On November 10th the US District Court for the District of Columbia granted ICANN’s motion to quash a writ of attachment and a related motion for further discovery in a politically charged case in which private plaintiffs sought to seize control of Iran’s .IR country code top level domain (ccTLD). The litigation was brought under a US law that allows victims of terrorism and their families to seize the assets of foreign nations that funded the related terrorist acts. While most of the plaintiffs were targeting Iran the decision also covered the ccTLDs for Syria and North Korea.
In its Order in the case of Stern v. Islamic Republic of Iran the Court wrestled with the issue of whether a ccTLD could be attached in satisfaction of a judgment. In reaching its decision, the Court stated:
There is little authority on the question of whether Internet domain names may be attached in satisfaction of a judgment. Indeed, no reported decision of any American court appears to have decided the specific issue of whether a ccTLD may be attached. The Virginia Supreme Court’s discussion of these issues in Network Solutions, Inc. v. Umbra Int’l, Inc., 529 S.E.2d 80 (Va. 2000) is helpful in illuminating the questions presented. There, the court held that a domain name could not be garnished by a judgment creditor under the relevant Virginia statute because it was “inextricably bound” to the domain name services provided by the registry operator. Id at 86. The court elaborated: “[W]hatever contractual rights the judgment debtor has in the domain names at issue in this appeal, those rights do not exist separate and apart from [the registry] services that make the domain names operational Internet addresses.” Id. The court further observed that allowing garnishment of a registry’s services as part of garnishing a right to a domain name would mean that “practically any service would be garnishable.” Id. at 86-87.
The Court finds this reasoning persuasive as applied to District of Columbia attachment law as well. The ccTLDs exist only as they are made operational by the ccTLD managers that administer the registries of second level domain names within them and by the parties that cause the ccTLDs to be listed on the root zone file. A ccTLD, like a domain name, cannot be conceptualized apart from the services provided by these parties. The Court cannot order plaintiffs’ insertion into this arrangement. (Emphasis added)
As can be seen, this Federal Court decided this 2014 case involving a top level ccTLD by relying on a 2000 Virginia Supreme Court decision involving a second level domain at a generic top level domain (gTLD).
But, while analogizing the operation of a ccTLD to the provision of services, the Court did not decide that TLDs or, by analogy, second level domains were not a form of property.
In footnote 2 of its decision the Court makes that distinction quite clear by again citing the 2000 Network Solutions case:
The Court notes that judicial decisions have construed domain names to be a form of intangible property. See, e.g., Kremen v. Cohen, 337 F.3d 1024, 1030 (9th Cir. 2002). But the conclusion that ccTLDs may not be attached in satisfaction of a judgment under District of Columbia law does not mean that they cannot be property. It simply means that they are not attachable property within this statutory scheme. Indeed, in Network Solutions, the Virginia Supreme Court nodded to this precise point in stating that it was not “essential to the outcome of this case to decide whether the circuit court correctly characterized a domain name as a ‘form of intellectual property.”‘ (Emphasis added)

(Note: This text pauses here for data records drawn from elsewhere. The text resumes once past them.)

compound; space group; method; result
Ac2SnI2; R-3m; r2SCAN+rVV10; "shear modulus 12 GPa; Young's modulus 29 GPa"
CaLa8Ir4(100) surface; C2/m; r2SCAN; surface energy 0.62 J/m2
Ca3Ga2P4; C2/c; HSE06; "calculated least direct gap 1.79 eV; calculated band gap with spin-orbit coupling 1.68 eV"
DyPt8P2(001) surface; C2/m; RPBE; adsorption energy of C by RPBE 2.76 eV
Fe5B2; Cmmm; r2SCAN; "density 7.34 g/cm³; energy above competing phases 21 meV/atom; cohesive energy 5.29 eV/atom; states at Fermi level 0.35 per eV per atom"
chromium dioxide(101) surface; Pnma; r2SCAN; work function 6.41 eV
BaCe2O4(100) surface; Pnma; r2SCAN; surface energy 0.74 J/m2
chalcopyrite MgSnAs2; -; derived from HSE06, and from the study of doping limits (r2SCAN, against HSE06's band edges); span between the two doping limits 1.21 eV
LaB2O4Cl; P-1; HSE06; calculated least direct gap 6.69 eV
BiTiNbO6; Pna21; HSE06; calculated band gap 3.69 eV
SrSiTeO6; P312; r2SCAN; formation energy -2.32 eV/atom
La5Te7(001) surface; C2/m; r2SCAN+rVV10; surface energy 0.53 J/m2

Compound; Symmetry; System; Theory; Result
CuGa2Te4; P-42m; substitutional Sb on the Te site, on 1 of 16 sublattice sites; GGA-PBEsol; N(E) within ~0.4 eV of EF 0.373 states/eV per atom
CoSn4; I41/acd; -; HSE06 hybrid DFT; N(E) within ~0.4 eV of EF 0.350 states/eV per atom
MgCrF6; R-3; In substituting for Cr, 1 in 4; GGA-PBEsol; "N(E) within ~0.4 eV of EF 0.378 states/eV per atom; spin polarization ratio near the Fermi energy 100 %; net spin magnetisation per cell 5 μB; largest atomic spin magnetic moment 1.428 μB"
Sc3Rh4Zn; R-3m; Hf substituting for Sc (14-fold site), 1 in 12; TASK; N(E) within ~0.4 eV of EF 0.264 states/eV per atom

DFT results

Q: What does r2SCAN meta-GGA give for Mn3Ni24Si5 (space group Pm-3m)?
A: The net moment is 0.61 μB per atom.

Q: What does a learned potential, on a structure that the potential relaxed and DFT didn't give for Fe2NaPd2 (space group #139)?
A: The volume by a learned potential, on a structure that it relaxed and DFT didn't is 16.79 Å³ per atom, the formation energy by a learned potential, on a structure that it relaxed and DFT didn't is 0.230 eV per atom and the energy above rivals by a learned potential, on a structure that it relaxed and DFT didn't is 335 meV per atom.

Q: What does r2SCAN meta-GGA give for Mn3SiZr2 (space group #194) (remark: the magnetic order is undecided)?
A: The largest atomic moment is 3.25 μB, the magnetisation is 0.00 T, the size of the spin polarisation at Fermi level is 0.00 % and the lead of parallel spins over the best other order is -46.2 meV per magnetic atom.

Q: What does r2SCAN meta-GGA give for Cu3Nb2V5 (space group #156)?
A: The net moment is 0.03 μB per atom.

Task: estimate the r2SCAN+U result for FeO4Zr (space group #14).
Answer: net moment 0.00 μB per atom

Task: estimate the GGA-PBEsol result for Zr3TaTc4C4 (space group Pma2).
Answer: energy of formation -0.53 eV per atom

Q: What does r2SCAN meta-GGA give for WFeB (space group Pnma)?
A: The shear modulus is 177 GPa and the Young's modulus is 441 GPa.

Q: What does HSE06+D3 give for CoIr2S5 (space group #15)?
A: The volume is 15.6 Å³ per atom.

Q: What does HSE06 hybrid DFT give for Br2CaCl4Gd2KO5Y3 (space group #8)?
A: The calculated band gap is 0.88 eV.

Task: estimate the r2SCAN meta-GGA result for AuBaGaSe3 (space group #129).
Answer: density 6.32 g/cm³, energy above competing phases 196 meV/atom, cohesive energy 3.62 eV/atom and states at Fermi level 0.20 per eV per atom

Q: What does r2SCAN meta-GGA give for Cu2Be (space group Fd-3m)?
A: The net moment is 0.00 μB per atom.

Task: estimate the r2SCAN meta-GGA result for Ni9Ge (space group Amm2).
Answer: energy of formation -0.04 eV per atom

DFT results

Calculations on interstitial O at the asymmetric 52.2° grain boundary (3 -4 0)/(2 -11 10) (Σ75) in fcc Rh (site ranked 3 of 164 from the most stable by a learned potential, 0.92 solute atoms per nm²) with r2SCAN yield a shortest O-Rh distance of 2.00 Å, a Bader charge of the O solute of -0.87 e and a Voronoi volume of the O solute of 11.1 Å³.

Calculated properties

fluorinated wurtzite ZnO(10-10), with 11.9 F per nm², surface Zn atom (bonded to 3 O and F, and to O of the adsorbate; 2.5 Å below the adsorbate-free surface's top heavy atom) beside reacted HCOOH (split into CHO2 (on Zn) and H (on O)), coverage 0.75 per nm² by HSE06 ΔSCF on r²SCAN+rVV10 geometries (remark: its lab check passed, but had no case like this; the surface is metastable, as it has a lower form; other products may be lower) => core-level Zn 2p3/2 binding-energy shift (relative to the substrate's own line) 0.50 eV
clean amorphous InGaZnO4, surface Zn atom (bonded to 3 O, and to O of the adsorbate; 1.6 Å below the adsorbate-free surface's top heavy atom) beside intact adsorbed acetic acid, coverage 0.86 per nm² by r²SCAN ΔSCF on r²SCAN+rVV10 geometries (remark: its lab check passed, but had no case like this; one small patch, and a learned potential made the glass; at best metastable, as a reacted form is lower) => core-level Zn 2p3/2 binding-energy shift (relative to the substrate's own line) 0.25 eV, initial-state part of the Zn 2p3/2 shift (relative to the substrate's own line) 0.09 eV, final-state (screening) part of the Zn 2p3/2 shift (relative to the substrate's own line) 0.16 eV
H-terminated Si(100)-(2×1) (one H per dimer atom), Zn atom (in CH3Zn; bonded to C, and to Si of the surface) of reacted ZnMe2 (split into CH3Zn (on Si) and CH3 (on Si)), coverage 0.85 per nm² by HSE06 ΔSCF on r²SCAN+rVV10 geometries (remark: not checked against measurements; other products may be lower) => core-level Zn 2p3/2 binding-energy shift (relative to Zn bonded to 2 C in gaseous ZnMe2) -1.35 eV
bare W(110), Zn atom (in C2H5Zn; bonded to C, and to 3 W of the surface) of reacted ZnEt2 (split into C2H5Zn (on W) and C2H5 (on W)), coverage 0.88 per nm² by RPBE ΔSCF on r²SCAN+rVV10 geometries (remark: not checked against measurements; other products may be lower) => core-level Zn 2p3/2 binding-energy shift (relative to Zn bonded to 2 C in gaseous ZnEt2, after adding the adsorbate-free surface's work function) -2.60 eV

HISS predicts that Ni at a substitutional site in silicon-I (net spin 1 μB at charge +1 and 0 μB at charge 0) (remark: the spin is unsure; a lower electronic state was found; such values missed their lab check) has a relaxation energy (charge +1, from the geometry of charge 0) of 0.18 eV, a Huang Rhys factor (charge +1, from the geometry of charge 0) of 12, an effective phonon energy (charge +1, along the +1/0 configuration coordinate) of 14 meV, a relaxation energy (charge 0, from the geometry of charge +1) of 0.22 eV, a Huang Rhys factor (charge 0, from the geometry of charge +1) of 12 and an effective phonon energy (charge 0, along the +1/0 configuration coordinate) of 18 meV.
First-principles data

| crystal | symmetry | system | expt. | theory | remark | result |
|---|---|---|---|---|---|---|
| MoPt2-type VNi₂(001) | - | film thickness 15.0 Å | - | DFT-PBEsol | - | surface energy 3.04 J/m2 |
| VNbMo₂O₁₀ | P4mm, tetragonal | neutral vacancy on the O sublattice (v_O) (next to 1 V), 28 atoms/cell | - | PW91 | - | total spin magnetic moment of the cell 3.047 μ_B; highest spin moment of any atom 1.573 μ_B |
| rock-salt rubidium fluoride | - | - | band gap 10.5 eV (rocksalt, 80 K, direct, Γ15(3/2)-Γ1 interband threshold, optical absorption) | HSEsol | - | calculated bandgap 7.58 eV |
| ZnAl₂(001) | Immm, orthorhombic | film thickness 16.9 Å | - | MACE-MPA-0 (machine-learned potential) | - | surface energy 0.83 J/m2 |
| LaY2LuO6 | P3m1 | Hf substituting for Y (4-fold site), 1 in 6 | - | DFT-PBE | - | a-axis length 3.689 Å; unit cell dimension c 11.91 Å; avg. dopant–NN distance (4 neighbors) 2.141 Å; ΔV/V (per-atom volumes) -1.090 % |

This decision thus leaves open the possibility that domains may constitute a form of intellectual property that cannot be attached to satisfy a judgment. Reaching that conclusion in future litigation might provide domain owners with arguments for greater parity with trademark rights while protecting their assets against attachment and other legal processes.
ICANN issued a press release in response to the decision in which John Jeffrey, its General Counsel and Secretary, stated, “We are pleased that the court ruled in our favor on the grounds that the ccTLDs are not property, subject to attachment. The court’s ruling demonstrates a technical understanding of the DNS, and the role of ccTLDs in the single, global, interoperable Internet.” Unfortunately, that declaration misstates the judicial opinion, which took no position on whether ccTLDs were some form of property, but simply determined that their service-like aspects protected them from judicial attachment.
It is not known at present whether plaintiffs in the case will seek to appeal this important decision. In addition to adding to the slim body of court decisions regarding the legal status of domains, the ruling also defuses a huge potential political problem for both ICANN and the United States in the midst of ongoing ICANN community discussions of the IANA functions transition and related enhanced accountability measures for ICANN. If a US Court – especially one as prestigious as the DC District Court – declared that it had the authority to order the transfer of a nation’s ccTLD to private litigants it would undoubtedly trigger a global outcry against ICANN’s continued status as a non-profit, private-sector led corporation under California law. That in turn could strengthen the hand of those nations that would prefer to see ICANN’s functions transferred to the International Telecommunications Union or to a newly created UN agency under intergovernmental control.